» WORK ORDER:
Using the abstract on the accommodation of Gypsies and Travellers in England, give short answers to the following.
(a) What ISSN is listed for the journal?
(b) In which part of England, and in what year, did the authors carry out the empirical research?
(c) Who commissioned that research?

Zoë James (School of Law, Criminology and Government, University of Plymouth, Plymouth, UK)
Rebekah Southern (Southern Horizons (UK) Ltd, Saltash, UK)

International Journal of Sociology and Social Policy

ISSN: 0144-333X

Article publication date: 2 April 2019

Issue publication date: 2 April 2019

470

Abstract

Purpose

The purpose of this paper is to examine how and why Gypsies and Travellers are socially excluded in England and how their experience may be reflected in other European contexts. Specifically, the paper explores the impact of planning policies on accommodation provision for Gypsies and Travellers in England and subsequently how their exclusion manifests due to the sedentarist binary definition of nomadism embedded within that policy.

Design/methodology/approach

The paper draws on evidence from empirical research carried out by the authors in the South West of England in 2015 as part of an accommodation needs assessment of Gypsies and Travellers. The research was commissioned by a local authority but the analysis presented here was carried out in addition to the core report. The decision to comment further on the research findings in relation to policy and theory was agreed with the project funders.

» SUPPLIED MATERIAL:
Compound	Symmetry	System	Functional	Result
GaAl3P4	P-43m	V on Al's site	the study of a defect (r²SCAN, against HSE06's band edges)	defect formation energy at mid-gap under the most favorable growth conditions 1.58 eV
fergusonite LuNbO4	-	Cu interstitial	the study of a defect (r²SCAN, against HSE06's band edges)	defect formation energy at mid-gap under the most favorable growth conditions 2.29 eV; interstitial formation energy at mid-gap (elemental reference) 2.29 eV
monoclinic SiSeS	P2_1/c	Cd atom occupying a Si lattice site	the study of a defect (r²SCAN+rVV10, against HSE06's band edges, with one trapped carrier's self-interaction removed)	defect formation energy at mid-gap under the most favorable growth conditions 1.93 eV
monoclinic Cu2ZnSiTeSe3	Cm	Fe atom occupying a Cu lattice site	the study of a defect (r²SCAN, against HSE06's band edges)	defect formation energy at mid-gap under the most favorable growth conditions 0.93 eV
NiAs-type MgTe	P63/mmc	Li on Mg's site	the study of a defect (r²SCAN+rVV10, against HSE06's band edges)	defect formation energy at mid-gap under the most favorable growth conditions 0.02 eV
Ba7Sr5Mo4N16	P21	Sb on Mo's site	the study of a defect (r²SCAN, against HSE06's band edges)	defect formation energy at mid-gap under the most favorable growth conditions 4.36 eV
monoclinic CsBSe3	P2_1/c	H interstitial	the study of a defect (r²SCAN+rVV10, against HSE06's band edges, with one trapped carrier's self-interaction removed)	defect formation energy at mid-gap under the most favorable growth conditions 1.21 eV
hexagonal MoN2	P-6m2	P atom occupying a N lattice site	the study of a defect (r²SCAN, against HSE06's band edges)	defect formation energy at mid-gap under the most favorable growth conditions 2.68 eV
cubic Ga4As3P	P-43m	Fe atom occupying a Ga lattice site	the study of a defect (r²SCAN, against HSE06's band edges)	defect formation energy at mid-gap under the most favorable growth conditions 1.35 eV
triclinic InGa3O6	P-1	Sc atom occupying a Ga lattice site	the study of a defect (r²SCAN, against HSE06's band edges, with one trapped carrier's self-interaction removed)	defect formation energy at mid-gap under the most favorable growth conditions 0.11 eV
monoclinic HgCd2Se3	Cc	Cu atom occupying a Hg lattice site	the study of a defect (r²SCAN+rVV10, against HSE06's band edges, with one trapped carrier's self-interaction removed)	defect formation energy at mid-gap under the most favorable growth conditions 0.38 eV; E_form (lowest-energy defect site, midgap E_F, growth conditions favouring the defect) 0.38 eV
monoclinic Be2Si2As3P	C2	Ge atom occupying an As lattice site	the study of a defect (r²SCAN, against HSE06's band edges)	defect formation energy at mid-gap under the most favorable growth conditions 0.87 eV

» REPLY:
(a) 0144-333X
(b) The South West of England, in 2015
(c) A local authority